── Excerpted passage ──
Embed provider.FactsAware in the provider struct to access agent facts (OS family, architecture, hostname, network interfaces) at runtime. The agent wires facts via provider.WireProviderFacts().

type Debian struct {
    provider.FactsAware
    logger *slog.Logger
    fs     avfs.VFS
}

Facts are available in template rendering via {{ .Facts.os_family }} when using the file provider's template support.

Agent Wiring

Two files connect a provider to the agent:

  1. internal/agent/processor_{domain}.go — create helper functions that dispatch sub-operations to the provider. If the domain gets its own category (like schedule, docker), create a NewXxxProcessor factory. If the domain belongs under an existing category (like node), add a case to that category's processor and delegate to helpers in a new file:

    // processor_{domain}.go
    func process{Domain}Operation(
        provider {domain}.Provider,
        logger *slog.Logger,
        req job.Request,
    ) (json.RawMessage, error) {
        // switch on sub-operation, call provider, marshal result
    }
  2. cmd/agent_setup.go — create the provider and register it with the ProviderRegistry. For new categories, use a separate Register call. For existing categories (e.g., node), pass the provider to the existing processor factory:

    // New category example (like schedule, docker):
    registry.Register("mydomain",
        agent.NewMyDomainProcessor(myProv, log),
        myProv)
───
In the excerpt on provider and agent wiring, which function does the agent call to wire facts into a provider?
── Record excerpts ──
rVV10 gives InSbSe₃ (Cmc2₁, no. 36) a volume of 27.9 Å³/atom. PBEsol+U gives NaCuTiF₆ (P312, no. 149) a volume of 12.3 Å³/atom. DFT (r2SCAN) gives Pd4Au2Cu5 (C2/m) a volume of 13.9 Å³/atom. DFT-PBEsol gives Sr₃VPO₈ (R3m, no. 160) a volume of 13.2 Å³/atom.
Calculated properties

Ti2Ta2CN (Cmm2), 2 + 2 superlattice
functional: PBE
volume: 13.3 Å3/atom

As1 Mg1 P1 V1 (P6̄m2, #187), 2 + 2 superlattice
functional: PET-OMat-S (machine-learned potential)
volume: 17.0 Å3/atom

vacancy-ordered double perovskite Cs₂SnCl₆ (Fm3̄m, #225)
functional: PBEsol
remark: doubtful
hole conductivity effective mass (directional harmonic mean): 1.676 m_0

SnSe2, sheet, two layers, parallel, Se over Sn
functional: r²SCAN
ionisation energy: 6.26 eV

WSeTe, sheet, two layers, turned 180°, Te over Se
functional: HSE06@PBE
remark: doubtful
ionisation energy: 5.44 eV

YTaSiGe (Pmc21), 1 + 1 superlattice
functional: MACE-MPA-0 (machine-learned potential)
VRH shear modulus G: 72.34 GPa
VRH-averaged elastic modulus E: 184.4 GPa
highest Γ-point phonon frequency of the simulation cell: 339.1 cm⁻¹
Poisson's ratio (Hill): 0.274
longitudinal wave velocity of the polycrystalline aggregate: 5.295 km s⁻¹
transverse wave speed c_T in a polycrystalline solid: 2.953 km s⁻¹

S1 Te1 Zn2 (P4̄m2, #115)
functional: PBE
mass density: 4.897 g/cc
average nearest-neighbor distance: 2.473 Å
lattice parameter a: 4.122 Å
cell length c: 5.797 Å
average distance from Te to its 4 nearest neighbors: 2.625 Å

Hf1 Si2 Ti1 (P2₁/c, #14), 2 + 2 superlattice
functional: CHGNet 0.3.0 (machine-learned potential)
volume: 16.1 Å3/atom

SnBiSbTe4, sheet
functional: LDA
E_f: -0.16 eV atom⁻¹

Ga4N2PAs (Pm)
functional: revPBE+D3(BJ)
density of states within about 0.4 eV of the Fermi energy: 0.102 states/eV per atom

N2 W1 Zr1 (P6̄m2, #187)
functional: r²SCAN
calculated energy band gap: 0.00 eV

Bi2 Ge1 Se1 Te3, free-standing 2D crystal
functional: rVV10
remark: doubtful
ionisation energy: 4.83 eV

Ag1 Au1 Cd1 Mg2 Zn1 (P6̄m2, #187), 1 + 1 superlattice
functional: PW91
density of states within about 0.4 eV of the Fermi energy: 0.274 states/eV per atom

Al1 Ga1 In2 N6 Sc2 (Cm, #8), 1 + 1 superlattice
functional: PBE
average distance from Al to its 4 nearest neighbors: 1.907 Å
average distance from Ga to its 4 nearest neighbors: 1.984 Å

As1 P1 Ta2 (Cm, #8)
functional: PBE
volume: 16.8 Å3/atom

Mg1 O6 Si1 Sn1 Zn1 (R3, #146), 1 + 1 superlattice
functional: PBE
remark: doubtful: it includes the strain energy of another functional's geometry
E_f: -2.01 eV atom⁻¹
───
Solution to the exercise: provider.WireProviderFacts()